Now, let's think about the initial value problem,

differential equation is a 6xydx + (4y + 9x squared) dy = 0.

And initial condition is y(0) = 1.

Again, let's check the differential equation,

to be exact or not.

dM over dy - dN over dx.

From this one, dN over dy that is a 6x.

From this expression, dN over dx is 18x.

Subtract it, you get negative 12 times x which is not identical as 0.

So, the given equation is not exact.

Let's compute the following quantity.

1 over M (dM over dx minus dM over dy).

Then that is equal to 2 over y

because this quantity is negative 12x divided by 6xy that is equal to 2 over y.

So, this is a function of y only.

Then there is an integrating factor on view which is also a function of a y only.

And in fact, v over y is a given by

exponential integral of 2 over y_dy that is equal to y squared.

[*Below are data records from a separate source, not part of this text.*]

DFT results

GGA-PBEsol predicts that Si$_4$Ge$_3$C in #215 has a density of states within about 0.4 eV of the Fermi level of 0.108 states/eV per atom.

GGA-PBEsol gives Ga$_2$NP in #156 a density of states within about 0.4 eV of the Fermi level of 0.077 states/eV per atom.

optB88-vdW gives B substituting for C (site 3 of 3) in Hf6C5 in C2/m (1 in 15) a density of states within about 0.4 eV of the Fermi level of 0.231 states/eV per atom.

rev-vdW-DF2 gives a neutral Hf vacancy (site 3 of 3) in Hf3TiC2N2 in R3m (32-atom cell) a density of states within about 0.4 eV of the Fermi level of 0.177 states/eV per atom.

GGA-PBEsol gives V$_5$B$_2$Si T2 phase a density of states within about 0.4 eV of the Fermi level of 0.439 states/eV per atom.

r²SCAN+rVV10 gives Nb substituting for Zr in ZrTi2N3 in P-3m1 (25% Nb) a density of states within about 0.4 eV of the Fermi level of 0.401 states/eV per atom.

AM05 predicts that the lithium magnesium osmium oxide LiMgOs$_2$O$_6$ in #155 has a density of states within about 0.4 eV of the Fermi level of 0.519 states/eV per atom.

rev-vdW-DF2 gives As substituting for Se in PbSnSSe in #156 (1 in 9) a density of states within about 0.4 eV of the Fermi level of 0.132 states/eV per atom.

LDA (VWN) gives Cd substituting for Ag (next to 10 Ag and 2 Cu) in Ag-Cu-Al compound Ag$_4$Cu$_3$Al in #25 (25% Cd) a density of states within about 0.4 eV of the Fermi level of 0.309 states/eV per atom.

DFT-LDA gives a neutral Mo-on-Nb antisite defect in Nb-W-Mo compound Nb$_2$W$_2$Mo in #139 (25-atom cell) a density of states within about 0.4 eV of the Fermi level of 0.495 states/eV per atom.

GGA-PBEsol predicts that a neutral vacancy on the C sublattice (next to 1 Ge and 3 Si) in Ge$_3$Si$_3$C$_2$ in #156 (32-atom cell) has a density of states within about 0.4 eV of the Fermi level of 0.190 states/eV per atom.

GGA-PBE gives Al substituting for Fe (next to 2 Co, 4 Ni and 6 Pt) in Fe3CoPt5Ni3 in P2/m (8.33% Al) a density of states within about 0.4 eV of the Fermi level of 0.822 states/eV per atom, a spin polarisation near the Fermi level of -43.93 %, a net spin moment of the cell of 56.76 μB and a largest spin moment on one atom of 3.170 μB.

SCAN predicts that Ru at a substitutional site in nickel in #225 (1 in 27) has a density of states within about 0.4 eV of the Fermi level of 1.082 states/eV per atom, a spin polarisation near the Fermi level of -68.20 % and a largest spin moment on one atom of 1.438 μB.

GGA-PBE gives Zn$_8$La$_4$C$_4$As$_3$P in #107 (remark: doubtful) a density of states within about 0.4 eV of the Fermi level of 0.138 states/eV per atom.

SCAN gives Au substituting for Pd in cobalt platinum palladium silicide Co$_2$PtPdSi$_2$ in #115 (1 in 4) a density of states within about 0.4 eV of the Fermi level of 0.417 states/eV per atom.

GGA-PBE predicts that the Cu-Ag-In-Sn compound CuAg$_3$In$_3$Sn in #25 has a density of states within about 0.4 eV of the Fermi level of 0.341 states/eV per atom and an energy of mixing from Cu4In3Sn and Ag4In3Sn in the Pmm2 structure of 15.05 meV/atom.

r²SCAN predicts that Mn substituting for Fe in L10 NiFe in P4/mmm (1 in 16) has a density of states within about 0.4 eV of the Fermi level of 0.570 states/eV per atom, a spin polarisation near the Fermi level of -54.42 %, a net spin moment of the cell of 55.98 μB and a largest spin moment on one atom of 3.337 μB.

GGA-PBE gives MoWSi$_2$O$_8$ in #71 a density of states within about 0.4 eV of the Fermi level of 0.252 states/eV per atom, a spin polarisation near the Fermi level of 3.37 % and a largest spin moment on one atom of 0.549 μB.

r²SCAN gives Ba substituting for La in LaPd2Ge2 in I4/mmm (1 in 5) a density of states within about 0.4 eV of the Fermi level of 0.562 states/eV per atom.

GGA-PBE gives Ge substituting for Sn (3-fold site) in Mg-Au-Pb-Sn compound MgAu$_2$PbSn$_2$ in #160 (12.5% Ge) a density of states within about 0.4 eV of the Fermi level of 0.384 states/eV per atom.

DFT-LDA gives MnGa4 in R-3m a density of states within about 0.4 eV of the Fermi level of 0.420 states/eV per atom and a largest spin moment on one atom of 0.923 μB. Experiment gives MnGa4 (cubic PtHg4 type, Im-3m) an ordered moment of 0.8 μB (for Mn, 1.5 K, neutron powder diffraction).

DFT-LDA predicts that Cd substituting for Ga (next to 1 As and 3 Sb) in CuPt-ordered Ga$_2$AsSb (1 in 14) has a density of states within about 0.4 eV of the Fermi level of 0.141 states/eV per atom.

r²SCAN gives Cd substituting for Ga in PtGa in P213 (1 in 16) (remark: doubtful) a density of states within about 0.4 eV of the Fermi level of 0.265 states/eV per atom.

DFT-LDA predicts that ZnSiSb$_2$ in #156 has a density of states within about 0.4 eV of the Fermi level of 0.284 states/eV per atom.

So this is an integrating factor.

Multiply the given equation by this integrating factor.

So you get 6xy cubed dx +

(4y cube + 9x squared y squared) dy is equal to 0.

And this must be exact.

This must be exact. What does that mean?

Again, there must be a function capital F(x,y)

whose x partial is equal to 6xy cubed and

whose y partial derivatives is 4y cubed + 9x squared y squared.

Let me use the first equation.

Say, dF over dx is equal to 6xy cubed.

Then capital F(x, y) through the x integration it'll be

3x squared y cube plus arbitrary integral constant which is arbitrary function of,

arbitrary differentiable function of y, g(y).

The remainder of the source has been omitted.